OC Reilly Blog: Avoiding a Titanic Mistake
By Ray Clegg, Director, Logistical Operations, OC Reilly Inc.
(Jan. 11, 2016)–On the night of April 14, 1912, the ocean liner Titanic struck an iceberg as it cruised the northern Atlantic. In less than 10 seconds, the ship’s hull ripped open below the waterline on the starboard side for a length of 300 feet – roughly the equivalent of a football field. The Titanic’s tragic fate at that point, even though it took hours for the mighty ship to sink, had been sealed.
But read that account again closely, and you will see that the real damage occurred below the waterline – the part of the iceberg that no one could see.
It’s the hidden dangers that so often cause us to stumble, struggle, and strain. Anticipating those hidden factors successfully first requires an awareness of what they are, then taking the appropriate actions to mitigate their potential for harm or for good.
The same holds true in supply chain management. An illustration provided by Graybeard Advisors LLC, and featured in the December 2015 edition of Supply Chain Management Review magazine, shows how best practices take the total cost of operations into account, and not price alone.

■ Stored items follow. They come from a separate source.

## In-Ga-O in the amorphous phase (In:Ga at. ratio 2:1), O atom (bonded to 4 In; 2.58 Å from the defect) at interstitial H (charge -1; as a hydroxyl; nearest metals In at 2.4 Å, In at 2.5 Å, In at 2.6 Å, Ga at 2.8 Å and In at 3.1 Å)
HSE06 on r2SCAN geometries results
remark: such values missed their lab check; a learned potential made the glass; the structure isn't a minimum in HSE06; it may ionize in a larger cell; metals trap two of the electrons, and in HSE06 such forms are almost never as stable as charge +1
electric quadrupole coupling constant C_Q of the O-17 nucleus: -2.50 MHz

## amorphous Si3N4 with 4.3×10¹⁴ cm⁻² NH2 and 4.3×10¹⁴ cm⁻² NH, reaction Mo(CO)6 → MoC6O6(NH2)* (in which the surface's Si-N bond parts, with what it took from the surface in brackets) at a full inhibitor layer of butyltrihydroxysilane (bound by Si(nBu)(OH)3 + NH2* → SiC4H11O3* + NH3; 3.4 per nm²), less one molecule per cell,, 10 Pa gas pressure, 1.16 nm² cell
transition-state theory on ωB97M-V//r2SCAN+rVV10 results
remark: not checked against measurements; its edge-sharing tetrahedra may be unusually reactive; one patch of a glass that a learned potential made; the product can fall back, so it assumes a further step that takes 1 s; the reference layer relaxed to a lower form; the slab has a lower form; with estimated vibrations
log10(net TOF / s⁻¹) at 150 °C, without competing reactions: -20.1
log10(net TOF / s⁻¹) at 250 °C, without competing reactions: -17.5
log10(net TOF / s⁻¹) at 350 °C, without competing reactions: -16.8

## iridium (Fm-3m), under uniaxial tension along [210], all other stress components relaxed
DFT (r2SCAN) results
remark: this method missed its lab check; in r2SCAN an instability sets in before the peak
theoretical tensile strength, taken at the first true-stress peak: 32.9 GPa
normalised ideal strength σid/E: 0.058

## MoP (P-6m2), Ru migration by the vacancy mechanism, on P's site, paired with a vacancy of P
PBEsol on r2SCAN geometries results
remark: not checked against measurements; the host rearranges differently round the pair and the lone vacancy
binding energy of the solute–vacancy pair (positive values mean binding): 1.01 eV

## OH-terminated amorphous HfO2 (6.7 OH nm⁻²), reaction O-[C3H9Si]* + HfI4 → O-HfI3* + [C3H9Si]I at a full inhibitor layer of (dimethylamino)trimethylsilane (bound by SiMe3(NMe2) + H* → SiC3H9* + C2H7N; 2.5 per nm²), 1.19 nm² surface unit cell
HSE06-D3(BJ)//r2SCAN+rVV10 results
remark: not checked against measurements; from a constrained structure, not a true saddle; one patch of a glass that a learned potential made
TS energy relative to separated reactants: -0.63 eV
Ea from the adsorbed state: 0.94 eV

## Ni(Me-amd)2 adsorbed on Ni(111), Me-amd: N,N'-dimethylacetamidinate
rev-vdW-DF2 results
remark: this method missed its lab check on binding energies
harmonic Gibbs free energy of adsorption at 10 Pa and 200 °C: -1.40 eV
harmonic Gibbs free energy of adsorption at 10 Pa and 300 °C: -0.98 eV
harmonic Gibbs free energy of adsorption at 10 Pa and 400 °C: -0.57 eV

## amorphous Ga2O3, Ga atom (neighbours O at 1.86, 1.92 and 1.94 Å; H at 1.54 Å; nearest metal Ga at 3.16 Å; 1.54 Å from the defect) at an O vacancy holding one H (charge +1; as H on metal; the missing O was bonded to 3 Ga; nearest metals Ga at 1.7 Å, Ga at 2.5 Å, Ga at 2.6 Å, Ga at 3.6 Å and Ga at 3.6 Å)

Think of the traditional focus solely on purchase price as the “tip of the iceberg,” the part above the water that you can see. That’s obviously a major consideration, but the rest of the iceberg, where more crucial factors lurk, can easily remain hidden from view or consideration – a common, costly, and unnecessary mistake.
Total cost of operations also includes things like: freight costs, supplier performance, packaging unit of measure, inventory carry costs, product life-cycle, performance and reliability, maintenance costs, acquisition costs, service costs, customer satisfaction, training and installation, product availability, market demand forces, product disposal, and legal fees.
Sailing the high seas of supply chain management takes a keen eye and a familiarity with the dangers of the deep. Price may seem like the primary decision point, but it’s only the part that’s easiest to see. It’s only the tip of the iceberg. You’ll find the rest of the picture down below, where the hidden dangers live.
Having knowledgeable and experienced supply chain experts on your crew can help keep your ship trim and moving steadily forward.